A BUILDING company was fined £7,000 by magistrates yesterday after a joiner working for them broke his back in a fall.
Kevin Dowson, 39, from Boroughbridge, North Yorkshire, fell 8ft on to a concrete floor while working on a housing development in Ripon in June 2003.
He had been putting floorboards into the first floor of a house when he fell between the wooden joists. He died six months after the accident from pneumonia. His death was unrelated to the fall.
He was employed through an agency for Graves Construction Limited, of Wigginton, York, when the accident took place.
Yesterday, representatives from the company appeared at Harrogate Magistrates' Court. The company was charged with failing to provide a safe working environment and two counts of failing to notify the Health and Safety Executive (HSE) of the accident.
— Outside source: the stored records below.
Predictions of a model fitted to DFT (not first-principles results).

crystal, symmetry, system, functional, valence band maximum below the vacuum level [eV]
triclinic PuS₂O₉, No. 2, "(010) surface, from the bulk band edges", ML-r2SCAN+U, 8.96
orthorhombic CdZn₃Te₄, No. 31, "(110) surface, from the bulk band edges", ML-r2SCAN+rVV10, 5.37
monoclinic C₆H₁₄N₂O₉, No. 15, "(100) surface, from the bulk band edges", ML-DFT-r2SCAN, 6.24
orthorhombic GaCl₂F, No. 71, "(011) surface, from the bulk band edges", ML-DFT-r2SCAN, 9.06
orthorhombic Na₃TaS₄, No. 43, "(010) surface, from the bulk band edges", ML-DFT-r2SCAN, 5.89
orthorhombic Sr₂ZnRhO₅, No. 36, "(130) surface, from the bulk band edges", ML-DFT-r2SCAN, 3.87
Y2(CN2)3, R-3c, "(01-12) surface, from the bulk band edges", ML-DFT-r2SCAN, 6.67
orthorhombic Au₂SiTe₂S, No. 36, "(010) surface, from the bulk band edges", ML-DFT-HSE06, 5.20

# Properties predicted by machine learning (not first-principles results)

- RbHoSe<sub>2</sub>(0001)/ZrSiO<sub>4</sub>(110): ML-r²SCAN+rVV10 interface dipole -1.80 eV
- Cm B4C(010) on Cc Cu2GeS3(010): ML-r²SCAN+rVV10 interface dipole -0.59 eV
- Pm-3m NiAl(110) on Pmc21 AlGaN2(010) [wurtzite (10-10)]: ML-r²SCAN+rVV10 interface dipole 0.43 eV
- InAs(110)/SrN<sub>6</sub>(001), coincidence cell 2: ML-r²SCAN+rVV10 interface dipole -0.16 eV
- ScTaO<sub>4</sub>(010)/HgCdO<sub>2</sub>(11-1): ML-r²SCAN+rVV10 interface dipole 0.89 eV
- Ba<sub>3</sub>SnO(110)/MgO(100): ML-r²SCAN+rVV10 interface dipole 0.05 eV
- CaGe<sub>2</sub>O<sub>5</sub>(100)/CdCN<sub>2</sub>(01-12): ML-r²SCAN+rVV10 interface dipole 0.75 eV
- TiS<sub>2</sub>(0001)/Ca<sub>3</sub>BN<sub>3</sub>(110): ML-r²SCAN+rVV10 interface dipole 3.06 eV
- NiSi<sub>2</sub>(111)/trigonal Pr<sub>2</sub>O<sub>3</sub>(0001), coincidence cell 2: ML-r²SCAN+rVV10 interface dipole 1.61 eV
- GdNbO<sub>4</sub>(110)/MgTe(11-20): ML-r²SCAN+rVV10 interface dipole -2.27 eV
- ZnTe(110)/Ho<sub>2</sub>O<sub>2</sub>Se(0001): ML-r²SCAN+rVV10 interface dipole 0.74 eV
- BiCuS<sub>2</sub>(001)/WS<sub>2</sub>(0001): ML-r²SCAN+rVV10 interface dipole 0.10 eV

David Dean, for the HSE, said a trestle scaffold had been set up beneath Mr Dowson, but it had not been enough to stop his fall.
He said the accident had not been reported to the HSE and that officials only found out about it when Mr Dowson started civil proceedings against the company.
Simon Hilton, in mitigation, said the HSE had not been informed because the employee responsible believed it was up to the agency.
Mr Hilton said: "You are dealing with offences which were not committed deliberately or with an intention to flout the law or with an intention to hinder the HSE investigation. The offences were committed inadvertently or through incompetence."
He said that the day after Mr Dowson's fall, the company brought in new safety measures at the site.
Magistrates fined the company £7,000 and ordered it to pay costs of £1,922.